During his visit here, it’s unlikely Monckton will receive an invitation from the “nasty fraudsters” at the Bureau of Meteorology, but those stumping up the $100,000 for his visit are expecting an invitation from the National Press Club. If they succeed, it will show that even the peak body of journalists can be suckered by the denialist strategy — worked out over a decade ago by PR operatives in the pay of Big Oil — to sow doubt by exploiting the media’s commitment to balance.
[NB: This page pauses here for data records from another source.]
{"compound": "rock-salt LiBr", "method": "hybrid DFT (HSE06)", "calculated bandgap energy [eV]": 6.21, "experiment": "band gap 7.6 eV"}
{"compound": "(11-20)-oriented rhombohedral Mn2Co2Si surface", "space_group": "R-3m", "method": "DFT (r2SCAN)", "WF [eV]": 4.57}
{"compound": "cubic Fe3Ni", "space_group": "Pm-3n", "method": "DFT (r2SCAN)", "site magnetic moment (max.) [μ_B]": 2.88, "magnetisation μ0M [T]": 2.28, "unsigned degree of spin polarisation at EF [%]": 66, "energetic preference for ferromagnetism over the lowest-lying alternative ordering [meV per magnetic atom]": 215}
{"compound": "(10-10)-oriented hexagonal U2IrZn3 surface", "space_group": "P63/mmc", "method": "DFT (r2SCAN)", "surface energy σ [J/m²]": 1.45}
{"compound": "Cd2Ru2O7", "space_group": "Fd-3m", "system": "(211) surface", "method": "DFT (r2SCAN)", "surface energy σ [J/m²]": 1.42}
{"compound": "monoclinic Ga2ZrO3", "space_group": "P21/c", "method": "DFT (r2SCAN)", "formation energy from the elements [eV/atom]": -2.41}
{"compound": "Mn5GeO12", "space_group": "Cmmm", "method": "r2SCAN+U", "cell volume per atom [Å3/atom]": 9.3}
{"compound": "tetragonal VMn4H5", "space_group": "I4/m", "method": "DFT (r2SCAN)", "cell volume per atom [Å3/atom]": 7.6}
{"compound": "Bi2MnSnS6", "space_group": "P21/c", "method": "r2SCAN+rVV10", "density [g/cc]": 5.67, "energy above the convex hull of competing phases [meV atom⁻¹]": 20, "cohesive energy per atom [eV/atom]": 3.63}
{"compound": "orthorhombic Y2TiO5", "method": "r2SCAN+rVV10", "calculated smallest direct gap [eV]": 4.03}
{"compound": "tetragonal TlBiO4", "space_group": "I41md", "method": "DFT (r2SCAN)", "magnetization M [μB per atom]": 0.00}
{"compound": "tetragonal Fe3IrCd", "space_group": "P4/mmm", "method": "DFT (r2SCAN)", "site magnetic moment (max.) [μ_B]": 3.09, "unsigned degree of spin polarisation at EF [%]": 32, "energetic preference for ferromagnetism over the lowest-lying alternative ordering [meV per magnetic atom]": 31}
{"compound": "trigonal Ge2O3(TeO3)", "space_group": "P31m", "method": "hybrid DFT (HSE06)", "calculated bandgap energy [eV]": 3.24}
{"compound": "tetragonal NiCoMoS4", "space_group": "P-4m2", "method": "r2SCAN+rVV10", "cell volume per atom [Å3/atom]": 15.4}
{"compound": "triclinic Ca3IrO5", "space_group": "P-1", "method": "DFT (r2SCAN)", "density [g/cc]": 5.54, "energy above the convex hull of competing phases [meV atom⁻¹]": 65, "cohesive energy per atom [eV/atom]": 5.49}
{"compound": "triclinic HfSbPS6", "space_group": "P-1", "method": "r2SCAN+rVV10", "density [g/cc]": 4.02, "energy above the convex hull of competing phases [meV atom⁻¹]": 48, "cohesive energy per atom [eV/atom]": 4.26}
{"compound": "triclinic Y2Si5", "space_group": "P1", "method": "DFT (r2SCAN)", "density [g/cc]": 3.75, "energy above the convex hull of competing phases [meV atom⁻¹]": 49, "cohesive energy per atom [eV/atom]": 5.01, "density of states at the Fermi level [per eV per atom]": 0.28}
{"compound": "(3 3 1)-oriented Heusler Co2FeGa surface", "method": "DFT (r2SCAN)", "WF [eV]": 4.39}
{"compound": "cubic Ti3Mn2CuO", "space_group": "Fd-3m", "method": "DFT (r2SCAN)", "B0 [GPa]": 136}
{"compound": "cubic Pt2CuBe", "space_group": "Fm-3m", "method": "DFT (PBEsol)", "formation energy from the elements [eV/atom]": -0.40}
{"compound": "Au2O", "space_group": "Pn-3m", "system": "no spin", "method": "DFT (r2SCAN)", "formation energy from the elements [eV/atom]": 0.06}
{"compound": "monoclinic Fe2VS4", "space_group": "C2", "method": "r2SCAN+rVV10", "formation energy from the elements [eV/atom]": -0.73}
{"compound": "HfNbCu2", "space_group": "P4mm", "method": "DFT (r2SCAN)", "density [g/cc]": 10.44, "energy above the convex hull of competing phases [meV atom⁻¹]": 122, "cohesive energy per atom [eV/atom]": 5.16, "density of states at the Fermi level [per eV per atom]": 0.38}
{"compound": "orthorhombic InWN3", "space_group": "Pbca", "method": "DFT (r2SCAN)", "density [g/cc]": 8.09, "energy above the convex hull of competing phases [meV atom⁻¹]": 90, "cohesive energy per atom [eV/atom]": 5.18}
{"compound": "tetragonal FeO", "space_group": "P42/mmc", "method": "a study of an altermagnet's splitting in HSE06 (with r2SCAN+U's k-mesh correction)", "remark": "from a coarse k-mesh", "average altermagnetic splitting ⟨ΔE⟩ from HSE06 [eV]": 0.904}
{"compound": "monoclinic ScSbN", "space_group": "C2/m", "system": "no spin", "method": "r2SCAN+rVV10", "cell volume per atom [Å3/atom]": 18.4}
{"compound": "La7B", "space_group": "Cmcm", "method": "DFT (r2SCAN)", "remark": "the magnetic order is undecided", "site magnetic moment (max.) [μ_B]": 0.47, "magnetisation μ0M [T]": 0.03, "unsigned degree of spin polarisation at EF [%]": 3}
{"compound": "Au4(Se2)2(S2O6)Se2", "space_group": "P-1", "method": "r2SCAN+rVV10", "cell volume per atom [Å3/atom]": 20.8}
{"compound": "tetragonal CsLiCl2", "space_group": "P4/nmm", "method": "r2SCAN0", "formation energy from the elements [eV/atom]": -2.20}
{"compound": "triclinic GaReI6", "space_group": "P-1", "method": "r2SCAN+rVV10", "formation energy from the elements [eV/atom]": -0.19}
{"compound": "In3AsS6", "space_group": "P-1", "method": "r2SCAN+rVV10", "cell volume per atom [Å3/atom]": 22.2}
{"compound": "(2 1 0)-oriented orthorhombic SnGe surface", "space_group": "Pnnm", "method": "DFT (r2SCAN)", "WF [eV]": 4.58}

In Canberra, Monckton is already good mates with Steve Fielding, with whom he wrote a letter to IPCC chair Rajendra Pachauri pointing to the “fraudulent” nature of the Panel’s reports. The reception he receives from the Coalition will be an indication of the extent to which the outbreak of denialism under Tony Abbott has damaged its political judgment.

Lord Monckton concedes that he is used to looking like “an absolute prat”, which explains why in Britain moderate conservatives keep their distance. The Spectator’s Rod Liddle– himself sceptical about global warming — describes him as “a swivel-eyed maniac”.

Monckton and his associates are to climate scepticism what black-clad anarchists are to the anti-globalisation movement, except that the Moncktonians are no longer just embarrassing parasites on the body of sceptical thought but have colonised the host entirely.